Common Myths and Misconceptions of Agility

Agile is a methodology

A methodology describes a step-by-step process of how to do things, or how to achieve a goal. Agile is not a methodology. Agile is a mindset, a philosophy that describes a set of values and principles coined in the Agile Manifesto.

Agile trades speed for quality

One of the origins of this myth comes from the perception that speed and high-productivity are traded for the quality of the delivered work. The other source comes from the project development practices that, in Agile, there isn’t a specific role for testing and quality check. However, in Agile testing and quality check, it actually happens within the team.

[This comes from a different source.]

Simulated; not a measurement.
{"series": "Core-level shifts of the host's atoms around a guest on a site of O next to a vacancy of Zr in monoclinic ZrO₂", "what_changes": "the guest and the charge, and with them at times the shape or the kind of site", "about": "These values are gathered from the members' own records, and the series may have further members that aren't given here. A pair of members is compared in the methods that have both. The methods disagree on it if two put it in opposite orders, each by more than any stated margin, and it's otherwise too close to tell if one is within that margin. Signs are counted likewise. A percentage is null where the mean size is within the margin. Agreement between methods doesn't show that they're right.", "quantities": [{"quantity": "the Zr 3d shift of the defect's own Zr, or else of the one whose bonds it changes most, or if our count of bonds finds none, of the one within 5.5 Å that has the largest initial-state shift, against its own site in the perfect crystal (or, if it's on none, the mean of the sites), in eV", "methods_and_checks": ["Each is a ΔSCF shift in VASP, with a whole core hole, on r²SCAN's structure in a cell of 144 sites, and is positive for a higher binding energy. A small v is a vacancy. This method missed its lab check: r²SCAN's shifts of hosts' atoms were a mean 56% off those measured for the same bonds at surfaces, at interfaces and in films, mostly too large at charged defects and too small at neutral ones, and its shifts of guests were 89% off. That of Si–H in silicon had the wrong sign, and no metal's line was checked."], "members": [{"member": "Cl_O–v_Zr(-3)", "note": "The Zr is on or near a site of its own, 2.6 Å from the nearest part of the defect, and has 6 O at 2.06 to 2.26 Å and 1 Cl at 2.59 Å. The site of O that holds Cl is of kind 2 of 2, which has 3 Zr at 2.05 to 2.16 Å in the perfect crystal.", "r²SCAN": -0.47, "HSE06": -0.47, "PBEsol": -0.47}, {"member": "F_O–v_Zr(-3)", "note": "The Zr is on or near a site of its own, 2.2 Å from the nearest part of the defect, and has 6 O at 2.06 to 2.25 Å and 1 F at 2.18 Å. The site of O that holds F is of kind 2 of 2, which has 3 Zr at 2.05 to 2.16 Å in the perfect crystal.", "r²SCAN": -0.34, "HSE06": -0.33, "PBEsol": -0.34}], "agreement": {"margin": 0.1, "all methods": {"on_each_member's_sign": {"agree": 2, "disagree": 0}, "on_each_pair's_order": {"agree": 1, "disagree": 0}}, "HSE06 against r²SCAN": {"on_each_member's_sign": {"agree": 2, "disagree": 0}, "on_each_pair's_order": {"agree": 1, "disagree": 0}, "mean_difference": 0.005, "mean_absolute_difference_as_percent_of_the_mean_size": 1.2, "mean_absolute_difference_in_changes_between_members_as_percent_of_their_mean_size": 7.7}, "PBEsol against r²SCAN": {"on_each_member's_sign": {"agree": 2, "disagree": 0}, "on_each_pair's_order": {"agree": 1, "disagree": 0}, "mean_difference": 0.0, "mean_absolute_difference_as_percent_of_the_mean_size": 0.0, "mean_absolute_difference_in_changes_between_members_as_percent_of_their_mean_size": 0.0}}}, {"quantity": "the O 1s shift of any O that is bonded to H, or else of the defect's own O, or else of the one whose bonds it changes most, or if our count of bonds finds none, of the one within 5.5 Å that has the largest initial-state shift, against its own site in the perfect crystal (or, if it's on none, the mean of the sites), in eV", "methods_and_checks": ["Each is a ΔSCF shift in VASP, with a whole core hole, on r²SCAN's structure in a cell of 144 sites, and is positive for a higher binding energy. A small v is a vacancy. This method missed its lab check: r²SCAN's shifts of hosts' atoms were a mean 56% off those measured for the same bonds at surfaces, at interfaces and in films, mostly too large at charged defects and too small at neutral ones, and its shifts of guests were 89% off. That of Si–H in silicon had the wrong sign, and no metal's line was checked."], "members": [{"member": "Cl_O–v_Zr(-3)", "note": "The O is on or near a site of its own, 2.2 Å from the nearest part of the defect, and has 2 Zr at 1.92 to 2.00 Å. The site of O that holds Cl is of kind 2 of 2, which has 3 Zr at 2.05 to 2.16 Å in the perfect crystal.", "r²SCAN": -1.31, "HSE06": -1.37, "PBEsol": -1.26}, {"member": "F_O–v_Zr(-3)", "note": "The O is on or near a site of its own, 2.5 Å from the nearest part of the defect, and has 3 Zr at 2.04 to 2.17 Å. The site of O that holds F is of kind 2 of 2, which has 3 Zr at 2.05 to 2.16 Å in the perfect crystal.", "r²SCAN": -1.22, "HSE06": -1.3, "PBEsol": -1.19}], "agreement": {"margin": 0.1, "all methods": {"on_each_member's_sign": {"agree": 2, "disagree": 0}, "on_each_pair's_order": {"agree": 0, "disagree": 0, "too_close_to_tell": 1}}, "HSE06 against r²SCAN": {"on_each_member's_sign": {"agree": 2, "disagree": 0}, "on_each_pair's_order": {"agree": 0, "disagree": 0, "too_close_to_tell": 1}, "mean_difference": -0.07, "mean_absolute_difference_as_percent_of_the_mean_size": 5.5, "mean_absolute_difference_in_changes_between_members_as_percent_of_their_mean_size": null}, "PBEsol against r²SCAN": {"on_each_member's_sign": {"agree": 2, "disagree": 0}, "on_each_pair's_order": {"agree": 0, "disagree": 0, "too_close_to_tell": 1}, "mean_difference": 0.04, "mean_absolute_difference_as_percent_of_the_mean_size": 3.2, "mean_absolute_difference_in_changes_between_members_as_percent_of_their_mean_size": null}}}]}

Agile is about doing more work with fewer resources

Agile increases visibility, adaptability, and product quality. However, in order to ensure the higher market fit and user satisfaction, Agile approach can cost more due to high attention on technical excellence and with repetitive incremental user feedback.

Agile means no planning

Agile planning is iterative. The plan is developed and adjusted multiple times. The goal is to invest time in planning at the best possible moment and adjust to changes easily if they occur during the execution phase. 

However, planning is often less visible because agile teams pursue planning as a series of smaller, recurring activities to ensure that their plans reflect the realities of the present. This way, agile teams develop plans the same way they develop products – by revising and adapting. Agile is anti-static planning.

Employees get to do whatevery they like

It’s the contrary: Agile needs well-disciplined teams. Agile is a cooperative and iterative process, which involves adaptation based on discussions between the team, building the product, and the client. This means that each team member should be ready to help its peers whenever they need help, should cooperate with them, and be open to acquiring new knowledge so that the team could deliver a faster and higher quality of work. This is something which can only be achieved by having well-disciplined teams.

Agile only works within small companies

While Agile works best when implemented in small teams, this doesn’t mean that it won’t work for larger organizations. It means that large companies need to start small and then scale the implementation of Agile within the organization. 

When implementing Agile, the culture within the organization, the leadership, and employees’ willingness need to be considered to embrace this change. Agile must be implemented on small batches, perhaps in small teams, working on small projects so that they can quickly receive feedback, reflect on it, make the proper changes, and start the next implementation batch.